Have you noticed that the liberal left keeps someone in their cross hairs at all times? They are like the bully on the playground who always has to make a spectacle out of the kid least likely to fight back. Their tactics are the same; isolate, belittle, degrade.

Take David Letterman for example, once a funny young man, now an obviously bitter old man trying to keep his ratings up with political jokes, by vilification of the President of the United States. With republicans out of office, thats no longer in vogue. So he looks around the playground and targets the new girl–Sarah Palin (and her daughter). The Letterman assault is a perfect example of how liberals attack and destroy– with a smile.

At long last, after public outrage, last week Letterman issued his apology–and it is accepted. May I point out that it took two tries? The first round, Palin didnt buy it–and rightfully so. It was a sorry excuse for an apology. By deflecting criticism in saying that his joke was not about her 14 year-old daughter, but rather about her 18 year-old daughter shows he is completely oblivious to the fact that her daughters, at any age, should never be target of crude sexual jokes.
---+---
▶ [What the task requires]:
According to the text on David Letterman's apology, how many tries did the apology take?
---+---
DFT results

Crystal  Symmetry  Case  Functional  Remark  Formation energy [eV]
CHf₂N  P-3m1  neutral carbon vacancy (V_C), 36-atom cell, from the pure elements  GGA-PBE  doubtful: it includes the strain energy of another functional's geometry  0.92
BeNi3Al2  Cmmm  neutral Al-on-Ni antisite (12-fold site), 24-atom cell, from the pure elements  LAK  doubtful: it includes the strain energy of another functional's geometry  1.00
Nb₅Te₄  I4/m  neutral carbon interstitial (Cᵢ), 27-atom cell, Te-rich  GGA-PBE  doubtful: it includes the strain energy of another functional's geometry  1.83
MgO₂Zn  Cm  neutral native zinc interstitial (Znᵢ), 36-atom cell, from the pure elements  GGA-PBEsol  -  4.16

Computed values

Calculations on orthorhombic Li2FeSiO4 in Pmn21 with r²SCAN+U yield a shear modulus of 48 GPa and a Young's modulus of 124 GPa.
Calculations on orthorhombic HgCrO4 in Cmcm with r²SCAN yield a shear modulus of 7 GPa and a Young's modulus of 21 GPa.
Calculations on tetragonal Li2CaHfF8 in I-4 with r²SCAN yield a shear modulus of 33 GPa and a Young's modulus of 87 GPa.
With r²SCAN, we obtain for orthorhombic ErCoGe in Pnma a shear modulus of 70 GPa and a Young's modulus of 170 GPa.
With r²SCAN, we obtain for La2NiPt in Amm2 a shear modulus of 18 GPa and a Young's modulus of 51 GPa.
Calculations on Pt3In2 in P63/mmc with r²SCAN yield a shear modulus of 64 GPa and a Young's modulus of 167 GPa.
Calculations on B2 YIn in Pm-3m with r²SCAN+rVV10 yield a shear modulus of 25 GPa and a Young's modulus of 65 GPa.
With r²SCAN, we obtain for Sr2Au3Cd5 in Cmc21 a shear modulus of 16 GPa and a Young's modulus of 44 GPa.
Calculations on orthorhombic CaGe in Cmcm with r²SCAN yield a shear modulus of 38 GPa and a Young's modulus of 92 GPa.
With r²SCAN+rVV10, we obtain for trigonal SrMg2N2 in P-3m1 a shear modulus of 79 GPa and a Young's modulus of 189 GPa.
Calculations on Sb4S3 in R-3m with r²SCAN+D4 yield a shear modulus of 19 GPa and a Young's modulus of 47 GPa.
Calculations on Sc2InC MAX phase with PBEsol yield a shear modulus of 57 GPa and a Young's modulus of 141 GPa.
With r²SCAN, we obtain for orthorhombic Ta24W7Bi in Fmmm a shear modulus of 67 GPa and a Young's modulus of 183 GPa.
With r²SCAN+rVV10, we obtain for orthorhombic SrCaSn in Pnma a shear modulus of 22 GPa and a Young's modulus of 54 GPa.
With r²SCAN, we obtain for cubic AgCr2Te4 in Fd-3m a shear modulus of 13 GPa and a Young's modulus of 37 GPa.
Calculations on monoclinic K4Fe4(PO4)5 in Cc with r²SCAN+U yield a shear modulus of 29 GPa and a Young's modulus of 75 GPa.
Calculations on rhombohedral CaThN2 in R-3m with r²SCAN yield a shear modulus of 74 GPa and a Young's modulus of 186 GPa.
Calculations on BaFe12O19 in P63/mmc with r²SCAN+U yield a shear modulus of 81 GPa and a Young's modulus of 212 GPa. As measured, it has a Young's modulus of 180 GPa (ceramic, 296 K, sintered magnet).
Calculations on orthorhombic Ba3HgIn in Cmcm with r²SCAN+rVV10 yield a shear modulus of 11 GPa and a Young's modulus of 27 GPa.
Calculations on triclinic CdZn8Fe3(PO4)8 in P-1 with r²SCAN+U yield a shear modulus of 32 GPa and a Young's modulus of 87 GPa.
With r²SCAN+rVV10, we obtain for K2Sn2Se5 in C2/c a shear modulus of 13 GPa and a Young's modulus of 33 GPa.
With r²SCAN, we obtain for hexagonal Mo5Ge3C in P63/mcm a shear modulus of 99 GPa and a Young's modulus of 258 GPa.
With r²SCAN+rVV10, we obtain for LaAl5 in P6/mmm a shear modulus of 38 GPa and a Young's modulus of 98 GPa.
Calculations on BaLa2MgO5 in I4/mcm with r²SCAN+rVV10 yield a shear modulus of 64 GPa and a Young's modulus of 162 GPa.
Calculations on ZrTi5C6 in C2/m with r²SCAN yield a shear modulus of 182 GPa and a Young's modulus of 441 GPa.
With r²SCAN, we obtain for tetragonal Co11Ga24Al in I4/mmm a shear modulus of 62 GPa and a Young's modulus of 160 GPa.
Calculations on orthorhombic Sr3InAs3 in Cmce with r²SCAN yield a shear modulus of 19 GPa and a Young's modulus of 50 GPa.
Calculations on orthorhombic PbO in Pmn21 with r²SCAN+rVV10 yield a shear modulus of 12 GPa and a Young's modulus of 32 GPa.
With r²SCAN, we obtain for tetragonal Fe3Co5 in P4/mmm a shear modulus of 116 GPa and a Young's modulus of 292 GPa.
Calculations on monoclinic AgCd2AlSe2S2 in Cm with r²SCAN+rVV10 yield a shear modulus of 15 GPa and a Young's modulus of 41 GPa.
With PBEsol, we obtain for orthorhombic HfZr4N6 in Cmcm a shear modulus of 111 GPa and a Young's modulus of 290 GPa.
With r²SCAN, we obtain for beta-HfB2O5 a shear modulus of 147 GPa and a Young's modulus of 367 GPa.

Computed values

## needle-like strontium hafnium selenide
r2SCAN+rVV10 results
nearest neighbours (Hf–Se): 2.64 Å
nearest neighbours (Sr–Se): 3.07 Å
---+---
▶ [Written response]:
It took two tries.